Please give back, word for word, each line from the start of the entries through the one in which "[r²SCAN] TiGa2Al2 (space" is found.

[Dataset excerpts]

+++++

Computed values

[rev-vdW-DF2] Ba4Te3 (space group R-3m, no. 166): cell volume per atom = 47.7 Å³ per atom
[r²SCAN] ScPd4Cd3 (space group I4/mmm, no. 139): cell volume per atom = 17.0 Å³ per atom
[r2SCAN+rVV10] MgHg2CdTe4 (space group I-42m): cell volume per atom = 34.3 Å³ per atom
[r2SCANh] SrIr2S4 (space group P21/m, no. 11): cell volume per atom = 21.2 Å³ per atom
[r²SCAN] TiGa2Al2 (space group C2/m, no. 12), no spin: cell volume per atom = 15.8 Å³ per atom
[r²SCAN] Ir6BeZnGa4 (space group P4mm, no. 99): cell volume per atom = 13.3 Å³ per atom
[r²SCAN] Zr57O23 (space group P321, no. 150): cell volume per atom = 17.1 Å³ per atom
[r2SCANh] Mg2Nb2O7 (space group P1, no. 1), no spin: cell volume per atom = 12.7 Å³ per atom
[r²SCAN] Li2Mg2O3 (space group R-3m, no. 166): cell volume per atom = 8.7 Å³ per atom
[r2SCAN+rVV10] TeO2 (space group Ia-3, no. 206): cell volume per atom = 15.3 Å³ per atom; vs measured: TeO2 (P41212): volume 14.70 Å³/atom (diffraction)
[r²SCAN] Mo2GaSi3 (space group P4mm, no. 99): cell volume per atom = 13.8 Å³ per atom
[r²SCAN] Fe4BeAs2 (space group I4/mcm, no. 140): cell volume per atom = 12.7 Å³ per atom
[r²SCAN] Ni2Rh3Hg2Zn3Al (space group I4mm, no. 107): cell volume per atom = 14.2 Å³ per atom
[r2SCAN+rVV10] Ti4V2O13 (space group C2/m, no. 12): cell volume per atom = 12.0 Å³ per atom
[HSEsol] Dy15AsO24 (space group R3, no. 146): cell volume per atom = 14.5 Å³ per atom
[r²SCAN] Fe14AlSi (space group P4/mmm, no. 123): cell volume per atom = 11.7 Å³ per atom
[r²SCAN] Mg4Zn3O7 (space group Cmmm, no. 65): cell volume per atom = 9.5 Å³ per atom
[HSE06] Ga5IrSi3O15 (space group P-1, no. 2): cell volume per atom = 11.5 Å³ per atom
[r²SCAN] Sc4Ru3In (space group P4/mmm): cell volume per atom = 17.6 Å³ per atom
[r²SCAN] Al2Si2O7 (space group P-1, no. 2): cell volume per atom = 8.2 Å³ per atom
[HSE06] Nb2Mo3O14 (space group C2): cell volume per atom = 21.7 Å³ per atom
[r²SCAN] ZnTh2N2 (space group I4/mmm): cell volume per atom = 21.3 Å³ per atom
[PBEsol] K2SnS3 (space group P-1, no. 2): cell volume per atom = 29.4 Å³ per atom
[r²SCAN] TiTa2O7 (space group Ima2, no. 46): cell volume per atom = 11.6 Å³ per atom
[r2SCANh] Ag2Te4O11 (space group P-1, no. 2): cell volume per atom = 13.1 Å³ per atom
[r²SCAN] CsPa2P3 (space group P-3m1, no. 164): cell volume per atom = 27.6 Å³ per atom
[r²SCAN] BiGaHfSnO8 (space group Imm2, no. 44): cell volume per atom = 12.1 Å³ per atom
[HSE06+D3] Na2SeS4 (space group C2/c, no. 15): cell volume per atom = 21.6 Å³ per atom
[r2SCAN+rVV10] Mg3Se2S (space group Cmc21, no. 36): cell volume per atom = 24.8 Å³ per atom
[HSE06] Li6YN3 (space group C2/m, no. 12): cell volume per atom = 10.4 Å³ per atom
[r2SCANh] AgIn8GaAl6O24 (space group P-6m2, no. 187): cell volume per atom = 11.1 Å³ per atom
[r²SCAN] Li2Ca2MgSn2Te6 (space group R3m, no. 160): cell volume per atom = 29.4 Å³ per atom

DFT results

r2SCAN+rVV10 gives a freestanding (101)-oriented tetragonal HfO₂ (P42/nmc) thin film with a thickness of 6 cation layers (indexed to lattice parameters 3.6, 3.6 and 5.2 Å, clean slab, each 45 Å² surface cell containing 1 O vacancy and 1 Mg on second-cation-layer Hf sites) (remark: not checked against measurements; the doped film is only metastable) a solution energy (taking up rock-salt MgO and giving off monoclinic HfO2) of 0.542 eV per Mg and a change in vacuum-level offset upon doping (face nearer the dopants minus far face) of -0.69 eV.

rev-vdW-DF2 gives a neutral missing selenium atom (site 1 of 6) in trigonal ordered In0.5Ga0.5Se (No. 156) (36 atoms/cell) a theoretical max. energy gap near EF of 0.226 eV and a theoretical ε(lowest unoccupied) − ε(highest occupied) of 0.226 eV.
revPBE gives trigonal ordered Al0.5Ga0.5N (No. 156) a theoretical max. energy gap near EF of 2.906 eV and a theoretical ε(lowest unoccupied) − ε(highest occupied) of 2.906 eV.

+++++

**Exercise output**
Computed values

[rev-vdW-DF2] Ba4Te3 (space group R-3m, no. 166): cell volume per atom = 47.7 Å³ per atom
[r²SCAN] ScPd4Cd3 (space group I4/mmm, no. 139): cell volume per atom = 17.0 Å³ per atom
[r2SCAN+rVV10] MgHg2CdTe4 (space group I-42m): cell volume per atom = 34.3 Å³ per atom
[r2SCANh] SrIr2S4 (space group P21/m, no. 11): cell volume per atom = 21.2 Å³ per atom
[r²SCAN] TiGa2Al2 (space group C2/m, no. 12), no spin: cell volume per atom = 15.8 Å³ per atom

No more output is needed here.